The Wings of Angels continues Sandy Jeffs’ battle to recreate and present to us, the terrible journeys on the other side of sanity. Unlike the usual heroic search, this tale cannot end simply and finally. As she writes: ‘I have come thus far / and know no end’. (The Dead Tell Tales).

 

On this journey inside the horrifying and blackly humorous visions of psychosis, the poet tells us early in the book:

 

I will need many blessings
to illuminate the dark around me
to help me recognise this world
in which I find myself. (‘Crossing the Rogue Rover. 1. Reeking of the dead.’)

 

It is clear from the dedications in her books, that Sandy Jeffs has close friends from whom she draws love and support.
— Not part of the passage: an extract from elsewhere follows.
Calculated properties

La3Ag3Si2Ge (P-62m) was studied in PET-OMat-S (machine-learned potential), where its VRH shear modulus G equals 32.29 GPa, its Young's modulus (Voigt–Reuss–Hill average) equals 83.31 GPa, its c11 equals 93.08 GPa, its c12 equals 37.20 GPa, its c13 equals 58.53 GPa and its c33 equals 114.8 GPa. Mn3CrW2 (R-3m) was studied in PET-OMat-S (machine-learned potential), where its VRH shear modulus G equals 81.89 GPa, its Young's modulus (Voigt–Reuss–Hill average) equals 221.2 GPa, its c11 equals 358.6 GPa, its c12 equals 195.5 GPa, its c13 equals 182.4 GPa and its c33 equals 385.7 GPa. Pt2Mo2NbSi6 (Cm) was studied in PET-OMat-S (machine-learned potential), where its VRH shear modulus G equals 74.49 GPa, its Young's modulus (Voigt–Reuss–Hill average) equals 196.4 GPa, its Poisson's ratio (Voigt–Reuss–Hill average) equals 0.318, its longitudinal sound velocity vl (polycrystalline) equals 5.667 km/s, its transverse acoustic velocity vT in polycrystalline form equals 2.926 km/s and its elastic-constant Debye temperature TD equals 398.7 K. Ti6ZnGa (Pm-3) was studied in PET-OMat-S (machine-learned potential), where its VRH shear modulus G equals 66.52 GPa, its Young's modulus (Voigt–Reuss–Hill average) equals 166.7 GPa, its c11 equals 240.3 GPa, its c12 equals 48.76 GPa, its c44 equals 51.94 GPa and its Poisson's ratio (Voigt–Reuss–Hill average) equals 0.253. VNi5 (C2/m) was studied in PET-OMat-S (machine-learned potential), where its VRH shear modulus G equals 91.71 GPa, its Young's modulus (Voigt–Reuss–Hill average) equals 238.8 GPa, its Poisson's ratio (Voigt–Reuss–Hill average) equals 0.302, its longitudinal sound velocity vl (polycrystalline) equals 6.110 km/s, its transverse acoustic velocity vT in polycrystalline form equals 3.256 km/s and its elastic-constant Debye temperature TD equals 486.7 K. Pb3CdTe4 (R-3m) was studied in DFT (PBEsol), where its VRH shear modulus G equals 19.24 GPa, its Young's modulus (Voigt–Reuss–Hill average) equals 50.86 GPa, its c11 equals 71.77 GPa, its c12 equals 33.62 GPa and its c13 equals 37.96 GPa. RhZnSi2 (P4/nmm) was studied in PET-OMAD-S (machine-learned potential), where its VRH shear modulus G equals 22.01 GPa, its Young's modulus (Voigt–Reuss–Hill average) equals 62.73 GPa, its c11 equals 143.6 GPa, its c12 equals 142.0 GPa, its c13 equals 102.6 GPa and its c33 equals 306.2 GPa. Within r2SCAN meta-GGA, SrHOCl (C2/m) is found to have a VRH shear modulus G of 11.59 GPa, a Young's modulus (Voigt–Reuss–Hill average) of 31.19 GPa, a Poisson's ratio (Voigt–Reuss–Hill average) of 0.345, a longitudinal sound velocity vl (polycrystalline) of 3.971 km/s and a transverse acoustic velocity vT in polycrystalline form of 1.931 km/s. Within PET-OMat-S (machine-learned potential), NbTa2SiC4 (P3m1) is found to have a VRH shear modulus G of 60.91 GPa, a Young's modulus (Voigt–Reuss–Hill average) of 165.3 GPa, a c11 of 289.0 GPa, a c12 of 118.2 GPa, a c13 of 157.2 GPa and a c33 of 302.9 GPa. Ga3VTi4 (I4/mmm) was studied in r2SCAN meta-GGA, where its VRH shear modulus G equals 56.34 GPa, its Young's modulus (Voigt–Reuss–Hill average) equals 148.5 GPa, its c11 equals 241.7 GPa, its c12 equals 42.77 GPa, its c13 equals 122.7 GPa and its c33 equals 166.0 GPa. V2Pt3Zn (P4/mmm) was studied in PET-OMat-S (machine-learned potential), where its VRH shear modulus G equals 98.47 GPa, its Young's modulus (Voigt–Reuss–Hill average) equals 254.6 GPa, its c11 equals 409.0 GPa, its c12 equals 81.29 GPa, its c13 equals 141.2 GPa and its c33 equals 303.3 GPa. In experiments on ZnTe (F-43m), the shear modulus is 23.5 GPa and the Young's modulus is 61 GPa (literature aggregate value). Within WC, wurtzite ZnTe is found to have a VRH shear modulus G of 23.91 GPa, a Young's modulus (Voigt–Reuss–Hill average) of 62.02 GPa, a c11 of 85.16 GPa, a c12 of 37.80 GPa and a c13 of 27.74 GPa. Li9NTe3 (Pm-3m) was studied in DFT (PBEsol), where its VRH shear modulus G equals 27.76 GPa, its Young's modulus (Voigt–Reuss–Hill average) equals 66.55 GPa, its c11 equals 67.82 GPa, its c12 equals 21.32 GPa and its c44 equals 31.24 GPa. Ga4As3Sb (P-4m2) (lattice fixed to that of In4As3Sb) was studied in DFT (PBEsol), where its VRH shear modulus G equals 27.08 GPa, its Young's modulus (Voigt–Reuss–Hill average) equals 57.36 GPa, its c11 equals 59.45 GPa, its c12 equals -0.72 GPa, its c13 equals 6.47 GPa and its c33 equals 51.74 GPa. TaTi (Pmmn) (lattice fixed to that of TiMo) was studied in PET-OMat-S (machine-learned potential), where its VRH shear modulus G equals 30.05 GPa, its Young's modulus (Voigt–Reuss–Hill average) equals 85.38 GPa, its Poisson's ratio (Voigt–Reuss–Hill average) equals 0.421, its longitudinal sound velocity vl (polycrystalline) equals 4.332 km/s, its transverse acoustic velocity vT in polycrystalline form equals 1.602 km/s and its elastic-constant Debye temperature TD equals 213.9 K. Within DFT (PBEsol), Y2Pb (P4/nmm) is found to have a VRH shear modulus G of 36.06 GPa, a Young's modulus (Voigt–Reuss–Hill average) of 89.75 GPa, a c11 of 90.19 GPa, a c12 of 44.29 GPa, a c13 of 31.31 GPa and a c33 of 136.4 GPa. PdRu3V8 (P4/mmm) was studied in PET-OMat-S (machine-learned potential), where its VRH shear modulus G equals 80.37 GPa, its Young's modulus (Voigt–Reuss–Hill average) equals 213.2 GPa, its c11 equals 322.6 GPa, its c12 equals 163.4 GPa, its c13 equals 143.1 GPa and its c33 equals 297.1 GPa. HoNaRbKF6 (P4/nmm) was studied in SevenNet-l3i5 (machine-learned potential), where its VRH shear modulus G equals 12.54 GPa, its Young's modulus (Voigt–Reuss–Hill average) equals 33.19 GPa, its maximum zone-centre phonon frequency ω_max of the modelled cell equals 542.3 cm^-1, its ΔE relative to the F-43m configuration equals 53.27 meV/atom and its Poisson's ratio (Voigt–Reuss–Hill average) equals 0.324. Ga4Ni3CoIr4Fe2Zr2 (Fmm2) was studied in PET-OMat-S (machine-learned potential), where its VRH shear modulus G equals 60.16 GPa, its Young's modulus (Voigt–Reuss–Hill average) equals 162.4 GPa, its Poisson's ratio (Voigt–Reuss–Hill average) equals 0.349, its longitudinal sound velocity vl (polycrystalline) equals 4.733 km/s, its transverse acoustic velocity vT in polycrystalline form equals 2.277 km/s and its elastic-constant Debye temperature TD equals 315.4 K. Within DFT (PBEsol), InScB2N4 (I-42m) is found to have a VRH shear modulus G of 58.73 GPa, a Young's modulus (Voigt–Reuss–Hill average) of 161.8 GPa, a c11 of 286.3 GPa, a c12 of 174.3 GPa and a c13 of 154.3 GPa. ScWN3 (C2/m) was studied in MACE-MPA-0 (machine-learned potential) (remark: doubtful: it relaxed to a cell whose proportions differ from the given one's by over 8%), where its VRH shear modulus G equals 57.94 GPa, its Young's modulus (Voigt–Reuss–Hill average) equals 151.7 GPa, its Poisson's ratio (Voigt–Reuss–Hill average) equals 0.309, its longitudinal sound velocity vl (polycrystalline) equals 5.565 km/s, its transverse acoustic velocity vT in polycrystalline form equals 2.925 km/s and its elastic-constant Debye temperature TD equals 411.2 K. Within PET-OMAD-S (machine-learned potential), Li2CdTl (F-43m) is found to have a VRH shear modulus G of 16.32 GPa, a Young's modulus (Voigt–Reuss–Hill average) of 42.82 GPa, a c11 of 43.48 GPa, a c12 of 35.07 GPa, a c44 of 36.65 GPa and a Poisson's ratio (Voigt–Reuss–Hill average) of 0.312. Within SevenNet-0 (machine-learned potential), MgZnSe2 (P4/mmm) is found to have a VRH shear modulus G of 31.88 GPa, a Young's modulus (Voigt–Reuss–Hill average) of 82.60 GPa, a c11 of 111.5 GPa, a c12 of 39.38 GPa, a c13 of 50.44 GPa and a c33 of 102.7 GPa. Within PET-MAD-S 1.6 (machine-learned potential), Al3B2P3As2 (R3m) is found to have a VRH shear modulus G of 63.50 GPa, a Young's modulus (Voigt–Reuss–Hill average) of 155.7 GPa, a c11 of 176.4 GPa, a c12 of 47.36 GPa, a c13 of 43.25 GPa and a c33 of 237.9 GPa. Within rev-vdW-DF2, AlAuSe2 (R-3m) is found to have a VRH shear modulus G of 19.40 GPa, a Young's modulus (Voigt–Reuss–Hill average) of 52.75 GPa and a Poisson's ratio (Voigt–Reuss–Hill average) of 0.359. Within DFT (PBEsol), Zn3Hg2S2Se3 (Imm2) is found to have a VRH shear modulus G of 21.47 GPa, a Young's modulus (Voigt–Reuss–Hill average) of 57.90 GPa, a Poisson's ratio (Voigt–Reuss–Hill average) of 0.348, a longitudinal sound velocity vl (polycrystalline) of 3.802 km/s, a transverse acoustic velocity vT in polycrystalline form of 1.836 km/s and an elastic-constant Debye temperature TD of 214.7 K. SiSn (Pnnm) was studied in SevenNet-0 (machine-learned potential), where its VRH shear modulus G equals 16.72 GPa, its Young's modulus (Voigt–Reuss–Hill average) equals 45.29 GPa, its Poisson's ratio (Voigt–Reuss–Hill average) equals 0.354, its empirically predicted hardness HV equals 2.525 GPa, its longitudinal sound velocity vl (polycrystalline) equals 4.106 km/s and its transverse acoustic velocity vT in polycrystalline form equals 1.950 km/s. Within PET-OMat-S (machine-learned potential), Sn2Pt4LuLa3 (Amm2) is found to have a VRH shear modulus G of 27.86 GPa, a Young's modulus (Voigt–Reuss–Hill average) of 75.57 GPa, a Poisson's ratio (Voigt–Reuss–Hill average) of 0.356, a longitudinal sound velocity vl (polycrystalline) of 3.346 km/s, a transverse acoustic velocity vT in polycrystalline form of 1.581 km/s and an elastic-constant Debye temperature TD of 183.7 K. Within DFT (PBEsol), CrVZrN3 (P3m1) is found to have a VRH shear modulus G of 158.6 GPa, a Young's modulus (Voigt–Reuss–Hill average) of 399.3 GPa, a c11 of 492.0 GPa, a c12 of 165.9 GPa, a c13 of 187.3 GPa and a c33 of 422.9 GPa. Within PET-OMAD-S (machine-learned potential), Pd2S3 (R-3) is found to have a VRH shear modulus G of 27.10 GPa, a Young's modulus (Voigt–Reuss–Hill average) of 71.77 GPa, a c11 of 117.5 GPa, a c12 of 54.15 GPa, a c13 of 46.77 GPa and a c33 of 89.23 GPa. Within Stillinger-Weber (force field), HgZn3Se2Te2 (Amm2) is found to have a VRH shear modulus G of 25.54 GPa, a Young's modulus (Voigt–Reuss–Hill average) of 67.52 GPa, a Poisson's ratio (Voigt–Reuss–Hill average) of 0.322, a longitudinal sound velocity vl (polycrystalline) of 3.938 km/s, a transverse acoustic velocity vT in polycrystalline form of 2.018 km/s and an elastic-constant Debye temperature TD of 224.9 K. Within EAM (force field), CoMo2W (R-3m) (remark: doubtful: it relaxed to a cell whose proportions differ from the given one's by over 8%) is found to have a VRH shear modulus G of 46.47 GPa, a Young's modulus (Voigt–Reuss–Hill average) of 124.9 GPa, a c11 of 206.0 GPa, a c12 of 95.12 GPa, a c13 of 86.18 GPa and a c33 of 254.0 GPa.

She also acknowledges that most treasured gift, a poetic colleague, to assist in the editing them (particularly Judith Rodriguez and Patricia Sykes). It seems too that poetry sustains her sanity, as it also records her insanity. She has written:

 

‘In times of distress and pain, whether personal or cultural, we more than ever need the healing powers of poetry. Poetry seeks to peel the layers from life’s distortions and travails, to give meaning where meaning cannot be found. There is an exhilaration in this. Reason seems to be elevated to a new level that goes beyond reason's domain and poetry explores this unknown – some saying it enters a kind of madness. Some also say poetry is the view from the sickroom of life.’

 

With a powerful and distinctive voice, resistant to her own demons and inner chaos, Sandy Jeffs’ poetry in The Wings of Angels. A Memoir of Madness is clear and concise with no smokescreens of pretence. Held in the tight constraints of poetry, it is directly from the unconscious yet nowhere is there babble. We hear about the babble, we come near to it, but always there is the driving force of intelligence, questioning the reality of delusion and, indeed, the reality of the concrete. Always, there is a powerful, simple and at times Biblical rhythm; a certainty of purpose; and a precision of craft.